First-year optometry student Rebecca Wilbur and freshman Celine Yip are among the countless Pacific students who come for more than an education— they come for hope for a different future, for themselves, their families and their communities.Jenni Luckett | Editor
Quinhaguk is a village of about 700 people in Southwest Alaska, on the edge of the Bering Sea. There’s commercial fishing and a public school to provide work, but most people live a subsistence lifestyle. They hunt and fish, speak the native Yu’pik Eskimo language, and meld the traditions of thousands of years with limited modern convenience.
The nearest regional hub is Bethel, ninth-largest community in the state at 6,000 people. To get there, Quinhaguk residents book a flight on a small six-seat plane (one that also makes deliveries of pricey store-bought goods), or they take a snowmachine across the tundra in winter or a boat upriver in summer.
Life in Quinhaguk is physical, and it’s familial.
“I grew up very different compared to most everybody I know,” said Rebecca Wilbur, a first-year student in Pacific University’s College of Optometry.
“As a family, we had to work for food — physically work. Running water is just being introduced. By age 10, I could haul a five-gallon bucket of water. I didn’t think of it as different or difficult.”

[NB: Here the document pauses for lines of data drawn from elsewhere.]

Neural-network predictions for known or invented materials (not first-principles results).

According to ML-r2SCAN+rVV10, a-BZnOx (B:Zn = 72:28) (remark: a learned potential made the glass) has a Young's modulus of 54 GPa.
At the ML-r2SCAN+rVV10 level, a-GaAlZnOx (Ga:Al:Zn = 53:24:23) (remark: a learned potential made the glass) shows a Young's modulus of 112 GPa.
At the ML-r2SCAN+rVV10 level, a-Ge–Si–Te–S (24 at.% Ge, 4 at.% Si, 30 at.% Te and 42 at.% S) (remark: a learned potential made the glass) shows a Young's modulus of 17.5 GPa.
At the ML-r2SCAN+rVV10 level, amorphous aluminum silicon calcium oxide (Si/(Al+Si+Ca) = 0.1, Ca/(Al+Si+Ca) = 0.03) (remark: a learned potential made the glass) shows a Young's modulus of 146 GPa.
At the ML-r2SCAN+rVV10 level, a-Nb-Si-Y-O-N (cation ratio Nb:Si:Y = 43:42:15, N/(N+O) = 0.32) (remark: a learned potential made the glass) shows a Young's modulus of 115 GPa.
At the ML-r2SCAN+rVV10 level, a-ScSiTaLaOx (Sc:Si:Ta:La = 47:30:18:5) (remark: a learned potential made the glass) shows a Young's modulus of 99 GPa.
According to ML-r2SCAN+rVV10, a-Ge–Sb–Te–S (8 at.% Ge, 7 at.% Sb, 38 at.% Te and 47 at.% S) (remark: a learned potential made the glass) has a Young's modulus of 17.7 GPa.
At the ML-r2SCAN+rVV10 level, amorphous yttrium aluminum boron oxide (Al/(Y+Al+B) = 0.38, B/(Y+Al+B) = 0.23) (remark: a learned potential made the glass) shows a Young's modulus of 108 GPa.
According to ML-r2SCAN+rVV10, a-Hf-B-O-N (cation ratio Hf:B = 54:46, N/(N+O) = 0.2) (remark: a learned potential made the glass) has a Young's modulus of 119 GPa.
At the ML-r2SCAN+rVV10 level, a-HfAlZrOx (Hf:Al:Zr = 44:34:22) (remark: a learned potential made the glass) shows a Young's modulus of 150 GPa.
At the ML-r2SCAN+rVV10 level, amorphous Hf45La44Ba6Si5 oxynitride with 14% N (remark: a learned potential made the glass) shows a Young's modulus of 96 GPa.
At the ML-r2SCAN+rVV10 level, a-Si-Zr-O-N (cation ratio Si:Zr = 71:29, N/(N+O) = 0.2) (remark: a learned potential made the glass) shows a Young's modulus of 100 GPa.
At the ML-r2SCAN+rVV10 level, a-SiBTiAlOx (Si:B:Ti:Al = 35:33:16:16) (remark: a learned potential made the glass) shows a Young's modulus of 57 GPa.
At the ML-r²SCAN level, amorphous Fe–Pt–Zr alloy (65 at.% Fe, 22 at.% Pt and 13 at.% Zr) (remark: a learned potential made the glass; the modulus is about 15% above a fully relaxed glass's) shows a Young's modulus of 122 GPa.
At the ML-r2SCAN+rVV10 level, a-YSiBaOx (Y:Si:Ba = 52:34:14) (remark: a learned potential made the glass) shows a Young's modulus of 84 GPa.
At the ML-r2SCAN+rVV10 level, a-AlScHfOx (Al:Sc:Hf = 45:32:23) (remark: a learned potential made the glass) shows a Young's modulus of 145 GPa.
At the ML-r2SCAN+rVV10 level, a-HfSiYZrOx (Hf:Si:Y:Zr = 41:26:22:11) (remark: a learned potential made the glass) shows a Young's modulus of 116 GPa.
At the ML-r2SCAN+rVV10 level, a-Al-Si-O-N (cation ratio Al:Si = 53:47, N/(N+O) = 0.22) (remark: a learned potential made the glass) shows a Young's modulus of 141 GPa.
According to ML-r2SCAN+rVV10, a-Y-O-N (N/(N+O) = 0.57) (remark: a learned potential made the glass) has a Young's modulus of 101 GPa.
At the ML-r2SCAN+rVV10 level, a-TaPMgOx (Ta:P:Mg = 51:26:23) (remark: a learned potential made the glass) shows a Young's modulus of 82 GPa.
According to ML-r2SCAN+rVV10, a-Zn-Ga-In-O (cation ratio Zn:Ga:In = 77:16:7) (remark: a learned potential made the glass) has a Young's modulus of 93 GPa.
At the ML-r2SCAN+rVV10 level, a-Ge–As–Se–S (36 at.% Ge, 16 at.% As, 37 at.% Se and 11 at.% S) (remark: a learned potential made the glass) shows a Young's modulus of 26.2 GPa.
According to ML-r²SCAN, amorphous NbHfLa alloy (atomic ratio Nb:Hf:La = 70:20:10) (remark: a learned potential made the glass; the modulus is about 15% above a fully relaxed glass's) has a Young's modulus of 72 GPa.
According to ML-r2SCAN+rVV10, a-HfZrSiBOx (Hf:Zr:Si:B = 54:22:18:6) (remark: a learned potential made the glass) has a Young's modulus of 123 GPa.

ML estimates for known or invented materials.

ML-r2SCAN+rVV10 run on HfTe2–1L-arsenene interface finished: unrelaxed work of separation = 0.22 J/m²
ML-r2SCAN+rVV10 run on Td-MoTe2–1L-ZrS3 interface finished: unrelaxed work of separation = 0.29 J/m²
ML-r2SCAN+rVV10 run on monolayer ZrSe3 on Ag(110) finished: unrelaxed work of separation = 1.18 J/m²
ML-r2SCAN+rVV10 run on monolayer MoSSe (S side down) on HfTe2 finished: unrelaxed work of separation = 0.26 J/m²
ML-r2SCAN+rVV10 run on Tl (10-10)–1L-phosphorene interface finished: unrelaxed work of separation = 0.48 J/m²
ML-r2SCAN+rVV10 run on Ti3C2Cl2–1L-MoTe2 interface finished: unrelaxed work of separation = 0.26 J/m²
ML-r2SCAN+rVV10 run on monolayer arsenene on VN(100) finished: unrelaxed work of separation = 0.66 J/m²
ML-r2SCAN+rVV10 run on RuAl (110)–1L-ZrSe2 interface finished: unrelaxed work of separation = 1.48 J/m²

Everyone helped, because everyone was connected. Wilbur estimates she’s related to about half of the village, and she grew up with 35 first cousins who were as close as siblings.
“People are so friendly, so nice,” she said. “Even if they don’t have much, they’re the most giving people. I grew up with people who were very humble and … in general, just good people.”
It’s a life she appreciates and misses.
“My favorite thing to do is be out in the wilderness, walking on the tundra, being upriver fishing and camping. My best memories are playing at the beach, looking at the commercial boats on the ocean, sitting in a tent waiting for the rain to clear. Seeing wildlife and smelling the fresh tundra.”
It’s been a long time, though, since Wilbur has done those things. As much as she loves her home, she also knew that her opportunities there would be limited. That’s why, at 14, she left home to attend a selective, government-run boarding school in Sitka, nearly 1,000 miles away.
“My parents agreed I needed a challenge,” she said. “It was such a great experience as a young person to be around people who were so ambitious.
“It creates a momentum in you to continue to do better and better. I realized I could do something really great with my life.”
It was in high school that she developed the dream of becoming an optometrist and studying at Pacific, as well as the idea of bringing those optometry skills back to her community.
She admits her plans wavered through her undergraduate years at the University of Alaska Fairbanks, where she changed her major a few times and also struggled to finish her degree with a newborn in her senior year.
“That just proves how anybody can finish school with a full load.